There were, it is true, certain Cubists who liked to paint machines or to represent human figures as though they were the parts of machines. But a machine, after all, is itself a work of art, much more subtle, much more interesting from a formal point of view, than any representation of a machine can be. In other words, a machine is its own highest artistic expression, and merely loses by being s[implified and quintessentialized in a symbolic representation.
— Aldous Huxley, from an essay on Piranesi
Inadvertantly, Huxley is making a strong argument for the artistic potential of computer games. He’s right, I think, that a painting of a machine can only be a shadow of the thing itself. But a game can let you be the creator of the machine, or a cog in the mechanism, to feel from every viewpoint the interconnections of the parts and the necessity of everything being as it is.

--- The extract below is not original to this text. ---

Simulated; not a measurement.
{"material": "amorphous Sn₀.₆Hf₀.₄O₁.₄₅N₀.₃₆ on GaN", "family": "amorphous insulators on GaN and silicon carbide", "design": {"channel": "GaN", "host": "Sn", "guest": "Hf", "share": 0.4, "nitrogen": 0.2}, "what": "one cell of amorphous Sn₀.₆Hf₀.₄O₁.₄₅N₀.₃₆", "formula": "Hf15Sn23N14O55", "method": "Quenched from the melt with the learned potential PET-MAD, which also gave the vibrations, and relaxed with its cell in r²SCAN (our DFT code). The gap with vibrations is from one snapshot, so its difference from the gap at rest is noisy. A gap is at Γ. It passes over one filled level for every 20 anions, and up to as many empty ones that are spread over fewer than ten atoms. The optical permittivity is from r²SCAN in VASP.", "check_against_measurements": {"summary": "Barriers for holes were compared with 18 photoemission values from three groups, mostly of simple oxides on GaN. A change of insulator within one group's values was 0.63 eV off, against 1.03 eV for predicting no change, but among the metal oxides alone it was hardly better than predicting no change. Barriers for electrons failed the same check (1.6 eV off, no better than no change), and oxynitrides, the interface's own dipole and the other properties are unchecked.", "properties": {"barrier for holes": {"bar": "missed, with an error in a change of 0.63 eV, where 0.5 was allowed and predicting no change gives 1.03", "least_change_taken_as_resolved": "0.65 eV"}}, "failed": {"barrier for electrons": "an error in a change of 1.63 eV, against a bar of 0.50 and 1.60 for predicting no change"}}, "caveats": ["By our own rule, a cell is partly crystallised if its cations' strongest Bragg peak is over half a perfect crystal's. Glassy ones have 0.15 to 0.4 of it, and some lie between.", "The hybrid's gaps of these glasses can miss those of real films by about 2 eV either way. Silica's is 9.9 eV against a measured 8.9 (Afanas'ev and Stesmans, 2000), and MgO's barriers on GaN are 2.3 eV for holes and 0.1 for electrons, against a measured 1.2 and 2.8 (Supardan and colleagues, 2019)."], "caution": "Some of these results are doubtful; see the notes after them.", "quench_ps": 14.4, "partly_crystallised": false, "density_g_cm3": 7.192, "optical_permittivity_zz": 4.973, "gap_ev": {"r2scan": 1.782, "hse06": 2.464, "dielectric_dependent_pbe0": 2.835, "dielectric_dependent_pbe0_with_vibrations": 2.855}, "cations": {"Hf": {"anions_around": 6.0, "median_bond_angstrom": 2.111}, "Sn": {"anions_around": 5.174, "median_bond_angstrom": 2.074}}, "largest_force_left_ev_angstrom": 0.049, "structure_from_learned_potential": {"lattice_angstrom": [[11.462, 0.0, 0.0], [0.0, 11.462, 0.0], [0.0, 0.0, 11.462]], "sites_fractional": [["O", 0.2233, 0.0706, 0.7117], ["O", 0.6058, 0.8452, 0.5956], ["O", 0.7793, 0.7775, 0.9604], ["O", 0.2129, 0.939, 0.2409], ["N", 0.6675, 0.97, 0.8321], ["O", 0.3653, 0.1974, 0.2753], ["Hf", 0.4836, 0.9513, 0.5133], ["Hf", 0.1954, 0.6535, 0.9274], ["Sn", 0.9738, 0.9324, 0.0978], ["Hf", 0.0171, 0.1877, 0.9904], ["Hf", 0.1696, 0.9606, 0.5651], ["Hf", 0.9341, 0.7297, 0.369], ["Sn", 0.3903, 0.4149, 0.5895], ["N", 0.0283, 0.4984, 0.3162], ["O", 0.2337, 0.8013, 0.5163], ["O", 0.8671, 0.5098, 0.7707], ["Sn", 0.7766, 0.8194, 0.5867], ["O", 0.3376, 0.5514, 0.9646], ["O", 0.1042, 0.7332, 0.3155], ["Sn", 0.3912, 0.1044, 0.7496], ["O", 0.1454, 0.1611, 0.3077], ["O", 0.0899, 0.6171, 0.7888], ["Sn", 0.2422, 0.0987, 0.1737], ["Hf", 0.2662, 0.3898, 0.0278], ["O", 0.9238, 0.7947, 0.1861], ["O", 0.8251, 0.8681, 0.4187], ["N", 0.0333, 0.6324, 0.5342], ["O", 0.9517, 0.2774, 0.3785], ["N", 0.7829, 0.6587, 0.5062], ["Sn", 0.1494, 0.5857, 0.2227], ["Sn", 0.5409, 0.8004, 0.2709], ["Sn", 0.9126, 0.3837, 0.2441], ["O", 0.3163, 0.0282, 0.4805], ["Sn", 0.1784, 0.686, 0.6443], ["O", 0.581, 0.9562, 0.3647], ["N", 0.7946, 0.5514, 0.0244], ["N", 0.6366, 0.2758, 0.0337], ["O", 0.506, 0.3875, 0.1984], ["Hf", 0.4125, 0.4876, 0.309], ["O", 0.7741, 0.4252, 0.5133], ["O", 0.3237, 0.0195, 0.8975], ["N", 0.0956, 0.1506, 0.5359], ["Sn", 0.2655, 0.8052, 0.3358], ["Sn", 0.8832, 0.5547, 0.6042], ["O", 0.5837, 0.4849, 0.9267], ["O", 0.3998, 0.8113, 0.1713], ["O", 0.177, 0.2387, 0.0618], ["O", 0.3545, 0.2401, 0.5927], ["Hf", 0.7762, 0.7011, 0.1277], ["O", 0.0051, 0.8699, 0.9282], ["O", 0.0475, 0.9384, 0.4463], ["Hf", 0.8366, 0.9078, 0.8501], ["O", 0.2362, 0.8241, 0.9619], ["O", 0.4778, 0.7941, 0.9277], ["Sn", 0.5359, 0.3225, 0.8814], ["N", 0.5006, 0.4704, 0.4627], ["O", 0.2456, 0.5265, 0.587], ["O", 0.4293, 0.9412, 0.6912], ["O", 0.8053, 0.2155, 0.6811], ["N", 0.6101, 0.6172, 0.1646], ["O", 0.8178, 0.1145, 0.4445], ["Hf", 0.1555, 0.9487, 0.8599], ["N", 0.542, 0.188, 0.7743], ["O", 0.4083, 0.0582, 0.1084], ["O", 0.1235, 0.4662, 0.9581], ["O", 0.1743, 0.3439, 0.7502], ["O", 0.1187, 0.6629, 0.0789], ["Sn", 0.6603, 0.4556, 0.0998], ["Sn", 0.0917, 0.1999, 0.7069], ["Sn", 0.6779, 0.5372, 0.4047], ["Sn", 0.4569, 0.5959, 0.8403], ["N", 0.5591, 0.6163, 0.2789], ["O", 0.4267, 0.8118, 0.4065], ["Hf", 0.7438, 0.9989, 0.3241], ["Sn", 0.9973, 0.0968, 0.3846], ["O", 0.2654, 0.4498, 0.1854], ["Hf", 0.7575, 0.6251, 0.8632], ["O", 0.4047, 0.2891, 0.9951], ["Hf", 0.6857, 0.0919, 0.6956], ["O", 0.8342, 0.7514, 0.7447], ["O", 0.6611, 0.1228, 0.213], ["O", 0.8227, 0.6291, 0.2851], ["Hf", 0.0394, 0.4424, 0.8101], ["O", 0.299, 0.6282, 0.3117], ["O", 0.3099, 0.678, 0.7702], ["Sn", 0.2657, 0.1995, 0.4395], ["O", 0.9105, 0.0309, 0.2425], ["N", 0.9125, 0.2691, 0.1126], ["O", 0.9928, 0.3927, 0.5961], ["O", 0.1146, 0.0331, 0.055], ["O", 0.831, 0.9667, 0.6701], ["O", 0.4377, 0.4341, 0.7588], ["O", 0.0447, 0.0868, 0.8335], ["Sn", 0.1125, 0.4697, 0.4771], ["O", 0.7404, 0.4128, 0.2684], ["O", 0.2637, 0.3794, 0.4233], ["O", 0.693, 0.8533, 0.203], ["Sn", 0.56, 0.8425, 0.779], ["Sn", 0.3849, 0.9013, 0.0217], ["Hf", 0.8553, 0.2753, 0.5297], ["N", 0.8705, 0.0473, 0.9944], ["N", 0.6027, 0.6678, 0.7754], ["O", 0.5856, 0.0833, 0.5583], ["Sn", 0.5029, 0.2123, 0.1541], ["O", 0.9737, 0.2898, 0.8558], ["O", 0.1348, 0.8565, 0.71], ["Sn", 0.7699, 0.1664, 0.0792]]}, "structure_after_r2scan": {"lattice_angstrom": [[11.409, -0.208, -0.427], [-0.208, 11.451, 0.11], [-0.427, 0.11, 11.48]], "sites_fractional": [["O", 0.2165, 0.0676, 0.7134], ["O", 0.6007, 0.8586, 0.616], ["O", 0.7924, 0.7739, 0.9711], ["O", 0.2218, 0.9546, 0.2831], ["N", 0.6924, 0.9897, 0.8361], ["O", 0.3507, 0.2121, 0.3084], ["Hf", 0.4954, 0.964, 0.5196], ["Hf", 0.2084, 0.6438, 0.9193], ["Sn", 0.9848, 0.9254, 0.0977], ["Hf", 0.028, 0.1865, 0.9979], ["Hf", 0.1807, 0.954, 0.5678], ["Hf", 0.9538, 0.75, 0.3736], ["Sn", 0.3631, 0.4241, 0.5731], ["N", 0.0203, 0.5144, 0.2954], ["O", 0.2418, 0.7971, 0.5226], ["O", 0.8594, 0.5104, 0.7778], ["Sn", 0.7639, 0.8137, 0.5975], ["O", 0.3605, 0.5557, 0.9614], ["O", 0.1177, 0.7312, 0.3137], ["Sn", 0.3866, 0.1316, 0.7575], ["O", 0.1253, 0.1638, 0.3021], ["O", 0.088, 0.611, 0.781], ["Sn", 0.2458, 0.1068, 0.1943], ["Hf", 0.2992, 0.3813, 0.0193], ["O", 0.9386, 0.7832, 0.1833], ["O", 0.8175, 0.8565, 0.4358], ["N", 0.0078, 0.6422, 0.5273], ["O", 0.9634, 0.3184, 0.3968], ["N", 0.7176, 0.6425, 0.5611], ["Sn", 0.1461, 0.5912, 0.2081], ["Sn", 0.5367, 0.7913, 0.2821], ["Sn", 0.9128, 0.385, 0.226], ["O", 0.3259, 0.0322, 0.4972], ["Sn", 0.1666, 0.6844, 0.6404], ["O", 0.5801, 0.9593, 0.3625], ["N", 0.8031, 0.5453, 0.0421], ["N", 0.6342, 0.2717, 0.0326], ["O", 0.4561, 0.393, 0.1377], ["Hf", 0.3955, 0.4774, 0.2784], ["O", 0.7438, 0.4159, 0.5103], ["O", 0.3266, 0.0349, 0.9029], ["N", 0.0951, 0.1296, 0.528], ["Sn", 0.2776, 0.8028, 0.3431], ["Sn", 0.8648, 0.5574, 0.6084], ["O", 0.6005, 0.4864, 0.9079], ["O", 0.3902, 0.8242, 0.1852], ["O", 0.1968, 0.2377, 0.063], ["O", 0.3447, 0.2476, 0.6034], ["Hf", 0.7805, 0.6941, 0.1422], ["O", 0.0178, 0.8707, 0.9304], ["O", 0.0428, 0.9137, 0.4491], ["Hf", 0.8493, 0.9024, 0.8543], ["O", 0.2554, 0.8227, 0.9519], ["O", 0.5175, 0.8602, 0.9702], ["Sn", 0.5503, 0.321, 0.8689], ["N", 0.4723, 0.4637, 0.4463], ["O", 0.2203, 0.5315, 0.5775], ["O", 0.4397, 0.9695, 0.7001], ["O", 0.8667, 0.2004, 0.6569], ["N", 0.6126, 0.6035, 0.1611], ["O", 0.8272, 0.1211, 0.4099], ["Hf", 0.1636, 0.9504, 0.8585], ["N", 0.5615, 0.1953, 0.7564], ["O", 0.4051, 0.0735, 0.1321], ["O", 0.1564, 0.4584, 0.9359], ["O", 0.1372, 0.3223, 0.732], ["O", 0.1207, 0.6627, 0.0575], ["Sn", 0.6604, 0.4451, 0.0961], ["Sn", 0.0558, 0.1758, 0.6903], ["Sn", 0.64, 0.5411, 0.4292], ["Sn", 0.4593, 0.5939, 0.8249], ["N", 0.5502, 0.6046, 0.2564], ["O", 0.4403, 0.8055, 0.424], ["Hf", 0.7442, 0.979, 0.3137], ["Sn", 0.9979, 0.0759, 0.3805], ["O", 0.244, 0.451, 0.1715], ["Hf", 0.7573, 0.6229, 0.8746], ["O", 0.3808, 0.2863, 0.8979], ["Hf", 0.7102, 0.1036, 0.7007], ["O", 0.8347, 0.7472, 0.7555], ["O", 0.6811, 0.0794, 0.1795], ["O", 0.8174, 0.6476, 0.3142], ["Hf", 0.0318, 0.4304, 0.8037], ["O", 0.3069, 0.6277, 0.2973], ["O", 0.3103, 0.6788, 0.7641], ["Sn", 0.2518, 0.1986, 0.4483], ["O", 0.9139, 0.9947, 0.2451], ["N", 0.9235, 0.2452, 0.1268], ["O", 0.9685, 0.412, 0.5984], ["O", 0.1297, 0.0258, 0.068], ["O", 0.8388, 0.962, 0.6753], ["O", 0.448, 0.4514, 0.7279], ["O", 0.0449, 0.0885, 0.8395], ["Sn", 0.0783, 0.467, 0.4657], ["O", 0.7422, 0.3874, 0.2556], ["O", 0.2276, 0.3748, 0.4344], ["O", 0.6872, 0.834, 0.2102], ["Sn", 0.5592, 0.8717, 0.8053], ["Sn", 0.3867, 0.9242, 0.0362], ["Hf", 0.838, 0.2783, 0.4985], ["N", 0.8854, 0.0435, 0.9943], ["N", 0.5973, 0.699, 0.8103], ["O", 0.6197, 0.0896, 0.5517], ["Sn", 0.5356, 0.1974, 0.21], ["O", 0.9589, 0.2993, 0.885], ["O", 0.1362, 0.8533, 0.7101], ["Sn", 0.7722, 0.1579, 0.0586]]}, "notes_on_the_results": {"known_limit": "Against 12 measured cases on GaN and SiC, ten of this method's conduction edges were within about 0.8 eV, as often high as low. MgO's was about 3 eV too low, and that of an oxide of Al and Ti 1.5 eV too high. So a change in the barrier for electrons between insulators was no better than predicting none. "}, "run_times": ["r²SCAN and HSE06 on the channel's crystal in our DFT code (4 atoms): 11 s on 16 vCPUs (Intel Xeon).", "melt, quench and vibrations of the glass with PET-MAD, 6 runs (107 atoms): 2,401 to 2,571 s each on 4 vCPUs (AMD EPYC).", "r²SCAN relaxation of the glass in our DFT code, 6 runs (107 atoms): 187 to 703 s each on 16 vCPUs (Intel Xeon).", "levels of the glass in our DFT code, once with HSE06 and twice with dielectric-dependent PBE0, 6 runs (107 atoms): 375 to 945 s each on 16 vCPUs (AMD EPYC, Intel Xeon).", "melt and quench of the insulator on the channel with PET-MAD, 10 runs (289 atoms): 753 to 5,205 s each on 16 vCPUs (AMD EPYC, Intel Xeon).", "r²SCAN relaxation of the stack in our DFT code, 10 runs (379 atoms): 431 to 2,331 s each on 16 vCPUs (AMD EPYC, Intel Xeon)."]}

[To be fair, Huxley is only talking about still images. Film has a natural affinity for machines — just look at Eisenstein’s fetishism of industry, or even that first Lumiere brothers image of the train arriving. And, as Benjamin points out, there is good reason for this:
…our factories appeared to have us locked up hopelessly. Then came the film and burst this prison-world asunder by the dynamite of the tenth of a second, so that now, in the midst of its far-flung ruins and debris, we calmly and adventurously go traveling. With the close-up, space expands; with slow motion, movement is extended. The enlargement of a snapshot does not simply render more precise what in any case was visible, though unclear: it reveals entirely new structural formations of the subject.